Aim of the exercise
According to the article on mix referencing, what unit is used to measure music's perceived level under the R128 standard?

Passage
This Week: Memorial Day Sale | Shop Now »

The Science of Mix Referencing: The 5-Step Method

Apr 12, 2021

A reference track can serve as a welcome reality check when you’re mixing or mastering – but if you’re just giving it a quick A/B you are probably not getting the full picture. Time to learn how to do it right.

By Craig Anderton

The Science of Mix Referencing: The 5-Step Method

Comparing your music to similar recordings that were mixed and mastered by stellar engineers is a common practice and can help reveal where your music might need some course corrections. But if you’re just getting into mixing and mastering your own music, you may wonder why despite your best efforts to match your levels and equalization to your favorite reference recordings, the sound still doesn’t quite stack up.

Of course, experience, ears, and monitoring systems are one reason.
But let’s dig deeper.
Rather than think the answer is about comparing your work to a world-class engineer, consider that a more valuable answer can be reverse-engineering what makes their mixes world-class. Then, you can apply what you learn to your work.

Curve-matching software is a limited version of this process. It analyzes a source track, a target track, and then reverse-engineers an EQ curve that makes the target more like the source. Although this can be useful, the results don’t always translate across genres or different styles of music. Besides, as we’ll see, there’s much more to analyzing tracks than just EQ.

The five main steps in comparing music to a reference involve matching the following characteristics, usually in this order:

  • Perceived levels
  • Musical dynamics
  • Equalization
  • Panning
  • Imaging and Transient Response

1. Matching Perceived Levels

Without matching the reference’s overall level, any additional comparisons will be less valid. Your ears have different frequency responses at different levels, with bass and treble falling off the most at low levels. Unless the overall levels are matched, you can’t analyze EQ properly.

The R128 standard quantifies music’s perceived level, as measured in LUFS (Loudness Units Full Scale). The more negative the LUFS reading, the softer the perceived level. Turning down a hyper-compressed metal song to the same LUFS reading as an acoustic folk song makes them sound like they’re at the same volume. This is an advantage for broadcasters and streaming services because they don’t have to compress everything (or change levels constantly) to give a consistent listening experience for different recordings. When making comparisons, we also want to match the perceived levels.

Dataset
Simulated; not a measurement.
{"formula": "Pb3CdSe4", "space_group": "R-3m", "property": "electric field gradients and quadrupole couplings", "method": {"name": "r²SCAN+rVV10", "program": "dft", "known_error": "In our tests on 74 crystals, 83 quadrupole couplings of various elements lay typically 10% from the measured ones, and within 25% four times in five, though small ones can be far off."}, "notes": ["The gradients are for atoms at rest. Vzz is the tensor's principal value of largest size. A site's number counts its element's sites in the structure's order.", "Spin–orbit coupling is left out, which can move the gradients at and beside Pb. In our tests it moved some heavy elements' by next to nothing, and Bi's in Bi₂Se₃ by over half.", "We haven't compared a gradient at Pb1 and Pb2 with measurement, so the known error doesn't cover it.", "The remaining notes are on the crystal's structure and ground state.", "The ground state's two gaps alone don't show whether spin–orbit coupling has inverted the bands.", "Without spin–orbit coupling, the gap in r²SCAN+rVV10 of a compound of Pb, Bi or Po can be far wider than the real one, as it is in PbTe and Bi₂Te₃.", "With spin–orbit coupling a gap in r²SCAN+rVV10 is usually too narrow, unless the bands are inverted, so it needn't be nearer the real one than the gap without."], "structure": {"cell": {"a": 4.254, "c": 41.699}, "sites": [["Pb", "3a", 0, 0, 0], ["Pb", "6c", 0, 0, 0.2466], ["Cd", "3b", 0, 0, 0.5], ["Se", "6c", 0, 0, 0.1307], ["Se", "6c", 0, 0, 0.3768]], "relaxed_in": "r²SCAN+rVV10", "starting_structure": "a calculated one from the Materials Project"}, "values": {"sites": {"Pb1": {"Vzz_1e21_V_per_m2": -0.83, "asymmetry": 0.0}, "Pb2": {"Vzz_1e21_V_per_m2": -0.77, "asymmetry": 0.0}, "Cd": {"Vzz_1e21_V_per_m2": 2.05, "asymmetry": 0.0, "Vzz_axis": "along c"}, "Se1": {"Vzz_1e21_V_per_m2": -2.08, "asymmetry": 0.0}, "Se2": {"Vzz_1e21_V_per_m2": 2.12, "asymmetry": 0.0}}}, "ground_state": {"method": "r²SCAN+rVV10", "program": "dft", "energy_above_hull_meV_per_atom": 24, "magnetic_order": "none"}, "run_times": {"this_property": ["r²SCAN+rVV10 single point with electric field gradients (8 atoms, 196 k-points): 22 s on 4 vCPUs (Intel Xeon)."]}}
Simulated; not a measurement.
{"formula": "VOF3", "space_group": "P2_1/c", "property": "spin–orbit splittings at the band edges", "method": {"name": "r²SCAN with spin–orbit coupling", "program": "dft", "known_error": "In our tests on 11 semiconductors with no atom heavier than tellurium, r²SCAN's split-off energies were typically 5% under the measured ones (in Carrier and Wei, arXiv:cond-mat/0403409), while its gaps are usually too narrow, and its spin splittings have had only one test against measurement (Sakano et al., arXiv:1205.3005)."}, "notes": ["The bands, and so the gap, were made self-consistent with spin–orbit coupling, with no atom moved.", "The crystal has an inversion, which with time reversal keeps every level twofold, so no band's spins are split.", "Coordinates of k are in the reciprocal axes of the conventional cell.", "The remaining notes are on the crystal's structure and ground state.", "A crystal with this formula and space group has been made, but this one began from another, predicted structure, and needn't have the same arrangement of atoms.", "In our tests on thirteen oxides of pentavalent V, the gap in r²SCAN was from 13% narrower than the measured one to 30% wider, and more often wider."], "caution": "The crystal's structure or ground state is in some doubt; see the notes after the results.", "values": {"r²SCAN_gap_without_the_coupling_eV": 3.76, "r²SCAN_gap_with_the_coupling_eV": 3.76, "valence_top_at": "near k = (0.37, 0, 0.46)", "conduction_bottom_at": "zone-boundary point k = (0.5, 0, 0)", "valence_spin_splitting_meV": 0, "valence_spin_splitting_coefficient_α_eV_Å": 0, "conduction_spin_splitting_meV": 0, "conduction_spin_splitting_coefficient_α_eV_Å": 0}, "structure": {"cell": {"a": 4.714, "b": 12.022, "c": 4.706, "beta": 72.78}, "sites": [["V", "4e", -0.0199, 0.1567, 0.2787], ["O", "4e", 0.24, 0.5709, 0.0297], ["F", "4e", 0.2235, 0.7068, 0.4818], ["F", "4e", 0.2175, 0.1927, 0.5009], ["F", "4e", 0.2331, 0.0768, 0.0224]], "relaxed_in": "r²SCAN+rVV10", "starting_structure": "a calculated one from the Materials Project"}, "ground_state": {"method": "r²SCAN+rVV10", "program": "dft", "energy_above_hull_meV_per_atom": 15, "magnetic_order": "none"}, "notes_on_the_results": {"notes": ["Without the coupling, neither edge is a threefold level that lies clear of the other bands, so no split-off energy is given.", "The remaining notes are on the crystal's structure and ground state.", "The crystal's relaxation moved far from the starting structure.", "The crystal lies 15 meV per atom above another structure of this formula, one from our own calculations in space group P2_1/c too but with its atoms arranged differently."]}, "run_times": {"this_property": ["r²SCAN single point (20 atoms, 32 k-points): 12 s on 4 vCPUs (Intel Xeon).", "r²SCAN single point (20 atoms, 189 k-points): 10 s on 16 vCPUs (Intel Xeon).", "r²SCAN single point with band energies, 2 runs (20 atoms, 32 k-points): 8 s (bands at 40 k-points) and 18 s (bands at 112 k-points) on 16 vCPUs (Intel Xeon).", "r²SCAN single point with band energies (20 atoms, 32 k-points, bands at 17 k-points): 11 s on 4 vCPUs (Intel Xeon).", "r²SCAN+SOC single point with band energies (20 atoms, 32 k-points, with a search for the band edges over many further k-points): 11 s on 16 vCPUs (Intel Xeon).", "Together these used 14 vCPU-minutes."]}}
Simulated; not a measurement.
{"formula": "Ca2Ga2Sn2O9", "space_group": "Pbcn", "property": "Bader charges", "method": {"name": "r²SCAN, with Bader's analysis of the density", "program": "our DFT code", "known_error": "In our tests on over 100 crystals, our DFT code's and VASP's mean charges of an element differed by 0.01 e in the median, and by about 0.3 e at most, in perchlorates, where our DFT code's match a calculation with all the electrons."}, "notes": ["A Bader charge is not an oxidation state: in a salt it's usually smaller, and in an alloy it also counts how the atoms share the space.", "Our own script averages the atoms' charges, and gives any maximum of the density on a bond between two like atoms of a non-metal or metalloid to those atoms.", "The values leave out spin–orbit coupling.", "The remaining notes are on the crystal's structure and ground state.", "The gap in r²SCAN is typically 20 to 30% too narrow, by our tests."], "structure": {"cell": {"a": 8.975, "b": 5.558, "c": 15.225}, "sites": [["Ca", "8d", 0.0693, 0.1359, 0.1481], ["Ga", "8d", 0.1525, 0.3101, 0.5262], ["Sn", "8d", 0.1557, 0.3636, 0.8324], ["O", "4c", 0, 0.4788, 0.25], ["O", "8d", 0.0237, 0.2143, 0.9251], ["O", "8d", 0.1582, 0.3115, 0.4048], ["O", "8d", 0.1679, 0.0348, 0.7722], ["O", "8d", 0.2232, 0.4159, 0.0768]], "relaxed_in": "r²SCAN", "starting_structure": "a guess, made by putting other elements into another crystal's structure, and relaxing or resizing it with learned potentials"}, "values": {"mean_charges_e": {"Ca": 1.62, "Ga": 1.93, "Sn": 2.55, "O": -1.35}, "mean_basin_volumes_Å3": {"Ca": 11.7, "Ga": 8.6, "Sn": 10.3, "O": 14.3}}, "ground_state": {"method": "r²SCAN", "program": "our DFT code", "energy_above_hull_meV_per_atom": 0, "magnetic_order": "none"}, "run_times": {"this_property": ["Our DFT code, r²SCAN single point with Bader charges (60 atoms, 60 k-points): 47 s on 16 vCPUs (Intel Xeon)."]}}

Finished exercise
LUFS (Loudness Units Full Scale)